Narrative Deconstruction and Existential Predicaments of Female Images in Yu Hua’s Novels from a Feminist Perspective
DOI:
https://doi.org/10.65196/3y8mnv06Keywords:
Yu Hua, female images, feminist theory, gendered narrativeAbstract
Since the 1980s, Yu Hua’s fiction has consistently retained an avant-garde edge. The female figures in his works are both complex and symbolic: some bear traits of obedience shaped by traditional ethical discipline, while others display heterogeneous qualities that challenge the patriarchal order. These images embody Yu Hua’s sustained and probing attention to women. A close dismantling of these portrayals helps illuminate the trajectory by which female subjectivity in Yu Hua’s corpus is progressively eroded and subsequently reconstructed—a trajectory of clear scholarly significance that remains underexplored from feminist vantage points.
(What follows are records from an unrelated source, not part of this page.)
Computed values

amorphous Si3N4 with surface densities of 4.3 NH2 and 4.3 NH per nm², reaction N-H* + Hf(MeCp)2Me(OMe) → N-Hf(MeCp)2(OMe)* + CH4 (Hf(MeCp)2Me(OMe) = methoxo(methyl)bis(methylcyclopentadienyl)hafnium) at a full inhibitor layer of acetylacetone (enol) (bound by Hacac + NH2* → C5H7O2* + NH3; 3.4 per nm²), less one molecule per cell,, cell footprint 1.16 nm², gas pressure set to 10 Pa by transition-state theory on r2SCAN+rVV10 (remark: not checked against measurements; an unconfirmed saddle; its edge-sharing tetrahedra may be unusually reactive; one patch of a glass that a learned potential made; the slab has a lower form; with estimated vibrations) → Arrhenius activation energy of the reaction from the adsorbed state at 250 °C 2.21 eV, log10 of the prefactor of the reaction from the adsorbed state in s⁻¹ at 250 °C 10.2, log k (base 10, k in s⁻¹) for the surface reaction from the adsorbed state at 250 °C -11.1, lg(k_rev/s⁻¹), T = 250 °C 2.1, log10 of the probability of reaction per gas-surface collision at 250 °C -22.1
amorphous SiO2 with 4.1×10¹⁴ OH/cm², reaction O-H* + HfCl4 → O-HfCl3* + HCl at a full inhibitor layer of (dimethylamino)trimethylsilane (bound by SiMe3(NMe2) + H* → SiC3H9* + C2H7N; 2.8 per nm²), cell footprint 1.45 nm², gas pressure set to 10 Pa by transition-state theory on optB88-vdW//r2SCAN+rVV10 (remark: not checked against measurements; one patch of a glass that a learned potential made; the slab has a lower form; with estimated vibrations) → Arrhenius activation energy of the reaction from the adsorbed state at 250 °C 1.20 eV, log k (base 10, k in s⁻¹) for the surface reaction from the adsorbed state at 250 °C 0.0, lg(k_rev/s⁻¹), T = 250 °C 6.7, log10 of the probability of reaction per gas-surface collision at 250 °C -11.2
amorphous Al2O3 with 7.2×10¹⁴ OH/cm², reaction [C5H7O2]* + HfCl4 → Cl* + [C5H7O2]HfCl3* at a full inhibitor layer of acetylacetone (enol) (bound by Hacac + OH* → C5H7O2* + H2O; 3.6 per nm²), cell footprint 1.11 nm², gas pressure set to 10 Pa by transition-state theory on ωB97M-V//r2SCAN+rVV10 (remark: not checked against measurements; an unconfirmed saddle; one patch of a glass that a learned potential made; the slab has a lower form; with estimated vibrations) → Arrhenius activation energy of the reaction from the adsorbed state at 250 °C 1.32 eV, log k (base 10, k in s⁻¹) for the surface reaction from the adsorbed state at 250 °C 0.4, log10 of the probability of reaction per gas-surface collision at 250 °C -0.8
bare Cu(111) surface, reaction HfCpCl3 → Hf(C5H5)Cl2* + Cl* (HfCpCl3 = trichloro(cyclopentadienyl)hafnium), cell footprint 0.88 nm², gas pressure set to 10 Pa by transition-state theory on optB88-vdW//r2SCAN+rVV10 (remark: r2SCAN+rVV10 missed its lab check on sticking probabilities) → Arrhenius activation energy of the reaction from the adsorbed state at 250 °C 0.09 eV, log k (base 10, k in s⁻¹) for the surface reaction from the adsorbed state at 250 °C 11.7, lg(k_rev/s⁻¹), T = 250 °C 10.7, log10 of the forward turnover frequency in s⁻¹ at 250 °C, neglecting the reverse reaction 3.8
bare W(110) surface, reaction HfCp(NMe2)3 → C11H22HfN3* + H* (by C-H scission; HfCp(NMe2)3 = (cyclopentadienyl)tris(dimethylamido)hafnium) at a full inhibitor layer of iodoethane (bound by EtI → C2H4* + I* + ½ H2; 2.7 per nm²), cell footprint 1.48 nm², gas pressure set to 10 Pa by transition-state theory on r2SCAN+rVV10 (remark: not checked against measurements; an unconfirmed saddle; the inhibitors move aside, over an unknown barrier; with estimated vibrations) → Arrhenius activation energy of the reaction from the adsorbed state at 250 °C 0.64 eV, log10 of the prefactor of the reaction from the adsorbed state in s⁻¹ at 250 °C 8.2, log k (base 10, k in s⁻¹) for the surface reaction from the adsorbed state at 250 °C 2.0, log10 of the probability of reaction per gas-surface collision at 250 °C -10.8
bare Mo(110), reaction HfCl4 → HfCl3* + Cl* at a full inhibitor layer of aniline (bound by aniline → C6H6N* + ½ H2; 2.6 per nm²), 1.54 nm² cell, gas at 10 Pa by transition-state theory on optB88-vdW//r2SCAN+rVV10 (remark: not checked against measurements; an unconfirmed saddle; the inhibitors move aside, over an unknown barrier; with estimated vibrations) → Arrhenius activation energy of the reaction from the adsorbed state at 250 °C 0.77 eV, log k (base 10, k in s⁻¹) for the surface reaction from the adsorbed state at 250 °C 5.7, lg(k_rev/s⁻¹), T = 250 °C 6.3, log10 of the forward turnover frequency in s⁻¹ at 250 °C, neglecting the reverse reaction -1.7
amorphous MoO3 with 4.1 OH per nm² (a model of molybdenum's native oxide), reaction C3H9OSi* + H2 → C3H10OSi + H* at a full inhibitor layer of (dimethylamino)trimethylsilane (bound by SiMe3(NMe2) + H* → SiC3H9* + C2H7N; 2.7 per nm²), 1.46 nm² cell, gas at 10 Pa by transition-state theory on optB88-vdW//r2SCAN+rVV10 (remark: r2SCAN+rVV10 missed its lab check on layers' densities and losses; a higher saddle may lie on the way; one patch of a glass that a learned potential made) → Arrhenius activation energy of the reaction from the adsorbed state at 250 °C 1.29 eV, log k (base 10, k in s⁻¹) for the surface reaction from the adsorbed state at 250 °C -1.2, lg(k_rev/s⁻¹), T = 250 °C 7.8, log10 of the probability of reaction per gas-surface collision at 250 °C -15.4
bare Ru(0001) surface, reaction CoCp2 → C10H9Co* + H* (by C-H scission; CoCp2 = bis(cyclopentadienyl)cobalt), cell footprint 1.01 nm², gas pressure set to 10 Pa by transition-state theory on rev-vdW-DF2//r2SCAN+rVV10 (remark: this method missed its lab check on sticking probabilities) → Arrhenius activation energy of the reaction from the adsorbed state at 250 °C 0.14 eV, log k (base 10, k in s⁻¹) for the surface reaction from the adsorbed state at 250 °C 10.8, lg(k_rev/s⁻¹), T = 250 °C 5.5, log10 of the probability of reaction per gas-surface collision at 250 °C 0.0
amorphous HfO2 with 6.7×10¹⁴ OH/cm², reaction [C4H9N]H* + HfCp(NMe2)3 → [C4H9N]Hf(C5H5)(NMe2)2* + HNMe2 (HfCp(NMe2)3 = (cyclopentadienyl)tris(dimethylamido)hafnium) at a full inhibitor layer of butylamine (bound by BuNH2 + OH* → C4H10N* + H2O; 4.2 per nm²), cell footprint 1.19 nm², gas pressure set to 10 Pa by transition-state theory on ωB97M-V//r2SCAN+rVV10 (remark: not checked against measurements; a higher saddle may lie on the way; one patch of a glass that a learned potential made; with estimated vibrations) → Arrhenius activation energy of the reaction from the adsorbed state at 250 °C 2.85 eV, log k (base 10, k in s⁻¹) for the surface reaction from the adsorbed state at 250 °C -19.3, lg(k_rev/s⁻¹), T = 250 °C 6.1, log10 of the probability of reaction per gas-surface collision at 250 °C -29.9
amorphous TiO2 with 4.1 OH per nm², reaction O-[C3H9Si]* + Hf(NMe2)4 → O-Hf(NMe2)3* + [C3H9Si]NMe2 (Hf(NMe2)4 = tetrakis(dimethylamido)hafnium) at a full inhibitor layer of (dimethylamino)trimethylsilane (bound by SiMe3(NMe2) + H* → SiC3H9* + C2H7N; 3.4 per nm²), 1.46 nm² cell, gas at 10 Pa by transition-state theory on HSE06-D3(BJ)//r2SCAN+rVV10 (remark: not checked against measurements; from a constrained structure, not a true saddle; one patch of a glass that a learned potential made; with estimated vibrations) → Arrhenius activation energy of the reaction from the adsorbed state at 250 °C 1.57 eV, log k (base 10, k in s⁻¹) for the surface reaction from the adsorbed state at 250 °C -5.9, lg(k_rev/s⁻¹), T = 250 °C 2.5, log10 of the probability of reaction per gas-surface collision at 250 °C -19.2
bare TiN(100) slab, reaction [C4H4N]* + Ru(EtCp)2 → EtCp* + [C4H4N]Ru(EtCp)* (Ru(EtCp)2 = bis(ethylcyclopentadienyl)ruthenium) at a full inhibitor layer of pyrrole (bound by pyrrole → C4H4N* + ½ H2; 3.9 per nm²), cell footprint 1.78 nm², gas pressure set to 10 Pa by transition-state theory on rev-vdW-DF2//r2SCAN+rVV10 (remark: not checked against measurements; from a constrained structure, not a true saddle; the constraint may raise the top; with estimated vibrations) → Arrhenius activation energy of the reaction from the adsorbed state at 250 °C 2.51 eV, log k (base 10, k in s⁻¹) for the surface reaction from the adsorbed state at 250 °C -10.7, lg(k_rev/s⁻¹), T = 250 °C 8.3, log10 of the forward turnover frequency in s⁻¹ at 250 °C, neglecting the reverse reaction -21.9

Anchored in feminist theory, this article traces a spectrum of female images in Yu Hua’s novels, from “the loss of subjectivity” to “existential breakthroughs,” and, by deconstructing narratives of madness, the dilemmas of objectification, and patriarchal disciplining, reveals the literary representation of gendered power relations and their metaphorical bearing on the quandaries of modern existence. The study offers a new gendered perspective for Yu Hua scholarship.